Intro to Integration Architecture Patterns

An easy way to understand the difference between various integration architecture patterns is to imagine that your data is cheese.

Have you ever wondered what if your business data turns into cheese? Yes - actual cheese. No - you have not probably done that. This blog compares common integration architecture patterns and approaches a situation where your data is cheese.

  1. Once in a while, you just need cheese. You stand up and get it from a refrigerator. This is a point-to-point integration, and it is efficient as long you are alone eating the cheese.

  2. The whole family wants cheese as a part of the lunch. Family members do go one by one to get it from a refrigerator and return it. One member gets the cheese and delivers it to each one. This is called an integration via a centralized integration platform. That member who provides the cheese can monitor and control the cheese consumption of the whole family.

  3. The extended family gathers together for dinner. The cheese is on the table, and everyone who wants cheese, can grab and take it. It is easy to control and monitor the consumption of cheese. This is integration via API as the cheese is easily available for the family members that want it.

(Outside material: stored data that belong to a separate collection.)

Task: estimate the r2SCAN result for a sheet of Sn2HfS6 (space group C2/m) (1L).
Answer: CBM effective mass 0.62 mₑ

Task: estimate the PBE result for SnHf3O8 (space group Immm).
Answer: CBM effective mass 0.49 mₑ

Q: What does PBE give for VNbTa2O10 (space group Pm) (remark: doubtful)?
A: The CBM effective mass is 1.83 mₑ.

Q: What does PBEsol give for YNaSeS (space group Cm) (remark: doubtful)?
A: The CBM effective mass is 0.51 mₑ.

Q: What does PBE give for Ag2LiNa2F5 (space group Imm2)?
A: The CBM effective mass is 0.52 mₑ.

Task: estimate the PBEsol result for a sheet of rhombohedral tungsten(IV) sulfide (1L).
Answer: CBM effective mass 0.31 mₑ

Q: What does r2SCAN give for Al2GaInO6 (space group R3)?
A: The CBM effective mass is 0.32 mₑ.

Q: What does PBEsol give for InAl3Sb2As2 (space group Cmm2)?
A: The CBM effective mass is 0.06 mₑ.

Q: What does PBE+D3(BJ) give for a sheet of Zr2HfSe6 (space group R-3) (4L) (remark: doubtful: the gap is so narrow that the bands may be inverted)?
A: The CBM effective mass is 0.34 mₑ.

Task: estimate the LDA result for ZrSSe (space group C2/m).
Answer: CBM effective mass 0.57 mₑ

Q: What does PBE+D3(BJ) give for a sheet of SnSSe (space group P3m1) (2L)?
A: The CBM effective mass is 0.34 mₑ.

Task: estimate the optB88-vdW result for a sheet of MoW3S6Se2 (space group Cm) (1L).
Answer: CBM effective mass 0.48 mₑ

Q: What does r2SCAN give for Mg5ZnCdSe7 (space group Imm2)?
A: The CBM effective mass is 0.38 mₑ.

Task: estimate the GLLB-SC result for TiZrHfS6 (space group R3).
Answer: CBM effective mass 0.74 mₑ

Q: What does AM05 give for Li3LaCSe (space group P3m1)?
A: The CBM effective mass is 0.72 mₑ.

Task: estimate the r2SCAN result for Pb2Cs2Br3Cl3 (space group Fmmm).
Answer: CBM effective mass 0.23 mₑ

Task: estimate the PBE result for Sn2Pb4SeSTe4 (space group Cm).
Answer: CBM effective mass 0.15 mₑ

Task: estimate the PBE+D3(BJ) result for Ga9In2AlSe3S9 (space group P31m).
Answer: CBM effective mass 0.18 mₑ

Q: What does PBE give for Al4ZnCdO8 (space group C2/m)?
A: The CBM effective mass is 0.30 mₑ.

Q: What does r2SCAN give for LaLuO3 (lanthanum lutetium oxide) (space group P21/m)?
A: The CBM effective mass is 1.31 mₑ.

Task: estimate the PBE+D3(BJ) result for BaSrF2Cl2 (space group Imma).
Answer: CBM effective mass 0.59 mₑ

Q: What does LDA+U give for VTaAlScO8 (space group I-4)?
A: The CBM effective mass is 1.05 mₑ.

Q: What does PBE+D3 give for a sheet of AgAlCl4 (silver tetrachloroaluminate) (space group C2/m) (1L)?
A: The CBM effective mass is 0.45 mₑ.

Q: What does LDA give for Mg3CdS4 (space group Pm-3m) (remark: doubtful: the gap is so narrow that the bands may be inverted)?
A: The CBM effective mass is 0.19 mₑ.

Q: What does r2SCAN give for Y2Sc3N5 (space group C2/m) (remark: doubtful)?
A: The CBM effective mass is 0.22 mₑ.

Q: What does PBEsol+U give for ZnCaRbCsBr6 (space group F-43m)?
A: The CBM effective mass is 0.30 mₑ.

Task: estimate the LDA result for Li3N (trilithium nitride) (space group P6/mmm).
Answer: CBM effective mass 0.36 mₑ

Q: What does PBEsol give for trigonal lithium metaniobate (remark: doubtful)?
A: The CBM effective mass is 1.34 mₑ.

Task: estimate the PBEsol result for AlGa2PAs2 (space group Imm2).
Answer: CBM effective mass 0.07 mₑ

Task: estimate the LDA result for AlInI6O18 (space group P3) (remark: doubtful).
Answer: CBM effective mass 0.88 mₑ

Q: What does PBE+D3 give for InAgRbCsCl6 (space group F-43m)?
A: The CBM effective mass is 0.27 mₑ.

Q: What does SCAN give for SnTiHf2Pb4O12 (space group Imm2)?
A: The CBM effective mass is 0.33 mₑ.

RhCo (C2/m) by PBEsol => formation energy 0.1 eV per atom
TaV<sub>4</sub>WC<sub>6</sub> (P-6) by AM05 (remark: doubtful: it includes the strain energy of another functional's geometry) => formation energy -0.2 eV per atom
NbMoSe4 (Cm) by LDA (remark: doubtful: it includes the strain energy of another functional's geometry) => formation energy -0.8 eV per atom
1T-TiSe<sub>2</sub> (P-3m1) by SevenNet-l3i5 (machine-learned potential) (remark: doubtful: it includes the strain energy of another functional's geometry) => formation energy -1.1 eV per atom
PbSi<sub>3</sub>Ge<sub>4</sub> (P-43m) by PET-MAD-S 1.6 (machine-learned potential) => formation energy 0.1 eV per atom
ordered ZnSe<sub>0.5</sub>Te<sub>0.5</sub> (P3m1) by PET-MAD-S 1.6 (machine-learned potential) => formation energy -0.7 eV per atom
ordered Sn<sub>0.5</sub>Ge<sub>0.5</sub>Se (P2<sub>1</sub>/m) by vdW-DF-cx (remark: doubtful: it includes the strain energy of another functional's geometry) => formation energy -0.4 eV per atom
Y<sub>2</sub>Pt<sub>2</sub>BiSb (R3m) by PBE => formation energy -1.1 eV per atom
Zr<sub>6</sub>CN<sub>5</sub> (C2/m) by optB86b-vdW (remark: doubtful: it includes the strain energy of another functional's geometry) => formation energy -1.8 eV per atom
Ga<sub>2</sub>Al<sub>2</sub>NP<sub>3</sub> (Cm) by MACE-MPA-0 (machine-learned potential) => formation energy -0.5 eV per atom
WMoO6 (P21) by PBEsol => formation energy -2.1 eV per atom
AuFeTe<sub>2</sub> (P-3m1) by PBEsol (remark: doubtful) => formation energy 0.1 eV per atom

| formula | space group | case | measured | theory | result |
|---|---|---|---|---|---|
| Be3 Te4 Zn1 | P-43m, cubic | - | - | HSE06 hybrid DFT | calculated band gap 2.7 eV |
| Ag2 S4 Sn1 Zn1 | I-4, tetragonal | at 2 GPa | - | HSE06 hybrid DFT | volume 23 Å³/atom |
| CrB-type NbB | Cmcm | - | volume 11.39 Å³/atom (diffraction) | HSEsol+SOC | volume 11 Å³/atom |
| Pt1 S1 Se1 | R-3m, rhombohedral | - | - | DFT-LDA | density of states within about 0.2 eV of the Fermi level 0.152 states/eV per atom |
| Formula | Space group | Case | Method | Surface energy γ [J/m2] |
|---|---|---|---|---|
| MnPd6Zn5 | Cmmm | (131) surface | r2SCAN | 1.59 |
| Ca2FeTaO6 | P2_1/m | (010)-oriented surface | r2SCAN | 1.31 |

  4. If one family member constantly reserves the cheese platter, thus disabling the access from other family members, it is a Denial-of-Service attack on your chee..API. If two family members agree that they will hoard all the cheese by themselves, it is a Distributed Denial-of-Service attack on your service.

  5. There are all the varieties of cheeses available on a cheese platter. Dinner members choose what they want — this is a Service-oriented-architecture as everything that you have is available. Dinner members are your systems or processes that require that chee.. data via APIs.

  6. You add cheese snacks on the platter. They include everything and are easy just to take and fit perfectly in your mouth. They don't even require wine - they're just perfect as they are. These are microservices - fully independent and just the right granularity. The frustrating thing is that they require more work than the other approaches. They're currently very popular, but do have also their own pitfalls.

  7. Your family starts to produce cheese. The delivery of your delicious cheese is made by a delivery company to shops. This is a B2B integration, and your integration platform is the company making the deliveries the ones who use your information or resell it as a part of their offering.

  8. Your cheese factory has its own branded display cases inside the stores. Cheeses are neatly described and sold in industry-standard packages. Buyers can even have test tastes of the cheese. This is an OpenAPI as the users of information can easily access well-defined data, and there are test messages available. The display case is your API portal. You are also monetizing your data.

  9. Third-party lunch service is offering your cheese as a part of their meals. Meals contain a set of food elements produced by multiple parties, and delivery is included via yet another party. This is API-economy: the third party uses your's and others data and services together to create a new service.

  10. You start to use automated factories, quality assurance warehouses and delivery systems for your cheese. This is the CI\CD pipeline of your business.